TASK ITEM:
Report the count of lines containing the word "glass" in these records, with no other text.

THE DATA:
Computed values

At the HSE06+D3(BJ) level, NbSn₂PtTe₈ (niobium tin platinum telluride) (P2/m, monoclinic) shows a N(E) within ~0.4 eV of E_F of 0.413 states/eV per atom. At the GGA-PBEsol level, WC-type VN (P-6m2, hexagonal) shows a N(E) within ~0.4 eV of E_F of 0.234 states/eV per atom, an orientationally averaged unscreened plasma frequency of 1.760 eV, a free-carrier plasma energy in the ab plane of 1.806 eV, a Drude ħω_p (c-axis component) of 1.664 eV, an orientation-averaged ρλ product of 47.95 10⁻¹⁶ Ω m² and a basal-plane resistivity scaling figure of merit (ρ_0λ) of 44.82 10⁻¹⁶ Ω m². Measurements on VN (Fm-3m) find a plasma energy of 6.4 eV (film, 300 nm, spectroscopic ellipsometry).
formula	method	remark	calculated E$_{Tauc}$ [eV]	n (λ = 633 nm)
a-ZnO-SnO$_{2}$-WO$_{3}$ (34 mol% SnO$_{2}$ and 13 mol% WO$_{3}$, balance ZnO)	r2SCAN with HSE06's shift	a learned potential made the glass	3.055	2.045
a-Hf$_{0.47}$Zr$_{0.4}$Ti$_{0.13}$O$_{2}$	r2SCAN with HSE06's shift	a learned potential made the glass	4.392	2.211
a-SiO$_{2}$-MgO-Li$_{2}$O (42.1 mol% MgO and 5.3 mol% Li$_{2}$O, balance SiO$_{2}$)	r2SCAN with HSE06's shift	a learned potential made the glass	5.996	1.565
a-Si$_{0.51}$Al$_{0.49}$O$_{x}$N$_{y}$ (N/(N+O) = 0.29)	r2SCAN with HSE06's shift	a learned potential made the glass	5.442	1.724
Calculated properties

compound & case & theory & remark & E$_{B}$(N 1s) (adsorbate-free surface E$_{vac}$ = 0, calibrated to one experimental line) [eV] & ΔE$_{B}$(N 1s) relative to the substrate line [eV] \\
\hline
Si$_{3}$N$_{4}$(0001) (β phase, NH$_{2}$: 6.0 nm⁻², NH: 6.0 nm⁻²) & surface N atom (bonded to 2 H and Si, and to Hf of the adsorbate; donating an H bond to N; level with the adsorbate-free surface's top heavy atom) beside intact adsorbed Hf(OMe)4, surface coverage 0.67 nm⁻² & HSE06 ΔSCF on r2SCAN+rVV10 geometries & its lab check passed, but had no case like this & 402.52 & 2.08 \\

---

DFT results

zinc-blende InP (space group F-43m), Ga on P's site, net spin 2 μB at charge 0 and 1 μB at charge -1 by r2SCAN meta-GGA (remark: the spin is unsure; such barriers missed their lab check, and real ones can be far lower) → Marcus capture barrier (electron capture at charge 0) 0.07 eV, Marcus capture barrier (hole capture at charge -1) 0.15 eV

TASK RESPONSE:
4